## TEXT SEGMENT:
▶

I was unable to find anything describing how to do this, which leads to be believe I'm not doing this in the proper idiomatic Python way. Advice on the 'proper' Python way to do this would also be appreciated.
I have a bunch of variables for a datalogger I'm writing (arbitrary logging length, with a known maximum length). In MATLAB, I would initialize them all as 1-D arrays of zeros of length n, n bigger than the number of entries I would ever see, assign each individual element variable(measurement_no) = data_point in the logging loop, and trim off the extraneous zeros when the measurement was over. The initialization would look like this:
[dData gData cTotalEnergy cResFinal etc] = deal(zeros(n,1));
Is there a way to do this in Python/NumPy so I don't either have to put each variable on its own line:
dData = np.zeros(n)
gData = np.zeros(n)
etc.
I would also prefer not just make one big matrix, because keeping track of which column is which variable is unpleasant. Perhaps the solution is to make the (length x numvars) matrix, and assign the column slices out to individual variables?
EDIT: Assume I'm going to have a lot of vectors of the same length by the time this is over; e.g., my post-processing takes each log file, calculates a bunch of separate metrics (>50), stores them, and repeats until the logs are all processed. Then I generate histograms, means/maxes/sigmas/etc. for all the various metrics I computed. Since initializing 50+ vectors is clearly not easy in Python, what's the best (cleanest code and decent performance) way of doing this?
If you're really motivated to do this in a one-liner you could create an (n_vars, ...) array of zeros, then unpack it along the first dimension:
a, b, c = np.zeros((3, 5))
print(a is b)
# False
Another option is to use a list comprehension or a generator expression:
a, b, c = [np.zeros(5) for _ in range(3)] # list comprehension
d, e, f = (np.zeros(5) for _ in range(3)) # generator expression
print(a is b, d is e)
# False False
Be careful, though! You might think that using the * operator on a list or tuple containing your call to np.zeros() would achieve the same thing, but it doesn't:
h, i, j = (np.zeros(5),) * 3
print(h is i)
# True
This is because the expression inside the tuple gets evaluated first. np.zeros(5) therefore only gets called once, and each element in the repeated tuple ends up being a reference to the same array. This is the same reason why you can't just use a = b = c = np.zeros(5).
Unless you really need to assign a large number of empty array variables and you really care deeply about making your code compact (!), I would recommend initialising them on separate lines for readability.
Nothing wrong or un-Pythonic with
dData = np.zeros(n)
gData = np.zeros(n)
etc.
You could put them on one line, but there's no particular reason to do so.
dData, gData = np.zeros(n), np.zeros(n)
Don't try dData = gData = np.zeros(n), because a change to dData changes gData (they point to the same object). For the same reason you usually don't want to use x = y = [].

◀

## TASKS TO COMPLETE:
A: Using the thread on initializing NumPy arrays, please give a short answer to each of these:
(i) In which software would the variables have been initialized as 1-D arrays of zeros of length n?
(ii) How many times does np.zeros(5) get called in "h, i, j = (np.zeros(5),) * 3"?
(iii) After dData = gData = np.zeros(n), what does a change to dData change?
B: Does each statement agree with the thread on initializing NumPy arrays? Reply yes or no to each and quote the words that decide it.
(i) The maximum logging length of the datalogger is known.
(ii) The post-processing calculates fewer than 50 separate metrics for each log file.
(iii) There is a particular reason to put the dData and gData assignments on one line.

## SUPPLIED DATA:
▶

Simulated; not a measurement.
{"formula": "SrBiO3", "space_group": "R-3c", "property": "lattice thermal conductivity", "of": {"temperature_K": 300}, "method": {"name": "harmonic phonons by finite displacements in r²SCAN", "program": "Our DFT code for the forces and phonopy 4.13 for the interpolation, with our own scripts for the force constants and sums", "known_error": "In our tests of r²SCAN, 11 of 136 crystals with a measured structure had an imaginary mode, and in 7 crystals whose lowest mode was at 20i to 73i cm⁻¹, VASP's lay within 9 cm⁻¹ of it."}, "notes": ["The electrons are smeared by 0.15 eV, which weakens any anomaly that comes from the Fermi surface.", "In a metal an imaginary mode can depend on the functional: in our test on a compound without moments, one of about 70i cm⁻¹ in r²SCAN was a real 75 in PBEsol.", "The k-points can move a metal's low modes far: in our tests a denser mesh raised one by half in one metal, and made a large imaginary one real in another.", "The vibrations are calculated without spin–orbit coupling, which can shift them with such heavy atoms."], "caution": "Some of these results are doubtful; see the notes after them.", "structure": {"cell": {"a": 6.078, "c": 14.659}, "sites": [["Sr", "6a", 0, 0, 0.25], ["Bi", "6b", 0, 0, 0], ["O", "18e", 0.4115, 0, 0.25]], "relaxed_in": "r²SCAN", "starting_structure": "a calculated one from the Open Quantum Materials Database"}, "values": {"conductivity_W_per_m_K": null}, "ground_state": {"method": "r²SCAN", "program": "our DFT code", "energy_above_hull_meV_per_atom": 48, "magnetic_order": "none"}, "notes_on_the_results": {"notes": ["No conductivity was calculated, since the Boltzmann equation needs every phonon to be real.", "The imaginary modes weren't calculated again with more k-points, although too few can make one where the bands are steep.", "There are imaginary modes at 3 of the 4 wavevectors that were calculated. The lowest calculated mode is 552i cm⁻¹ at Γ. It has 100% of its kinetic energy on O. O moves furthest. So the crystal, as calculated, would distort at 0 K.", "The remaining notes are on the crystal's structure and ground state.", "The crystal lies 48 meV per atom above another structure of this formula, a measured one (COD 1008815) in space group P2_1/c.", "By the formula's charges, its Bi has a partly filled s shell, so in the real crystal those ions may split into two valences and open a gap. In our tests BaBiO₃, SrBiO₃ and BiO₂ were metals with one Bi site, but had gaps in lower forms with two."]}, "run_times": {"this_property": ["Our DFT code, r²SCAN single point (10 atoms, 8×8×8 k-mesh): 22 s on 4 vCPUs (AMD EPYC).", "Our DFT code, r²SCAN single point, 29 runs: from 16 s (10 atoms, 8×8×8 k-mesh) to 2.1 min (20 atoms, 256 k-points) on 16 vCPUs (AMD EPYC), summing to 18 min.", "phonopy, phonon spectrum and thermal properties from given force constants (10 atoms): 1 s on 4 vCPUs (AMD EPYC).", "phonopy, phonon density of states from given force constants (10 atoms): 1 s on 4 vCPUs (AMD EPYC).", "Together these used 4.9 vCPU-hours."]}}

◀

## RESULTS FOR THE EXERCISE:
A:
(i) MATLAB
(ii) Once
(iii) gData

B:
(i) Yes: "with a known maximum length"
(ii) No: "calculates a bunch of separate metrics (>50)"
(iii) No: "there's no particular reason to do so"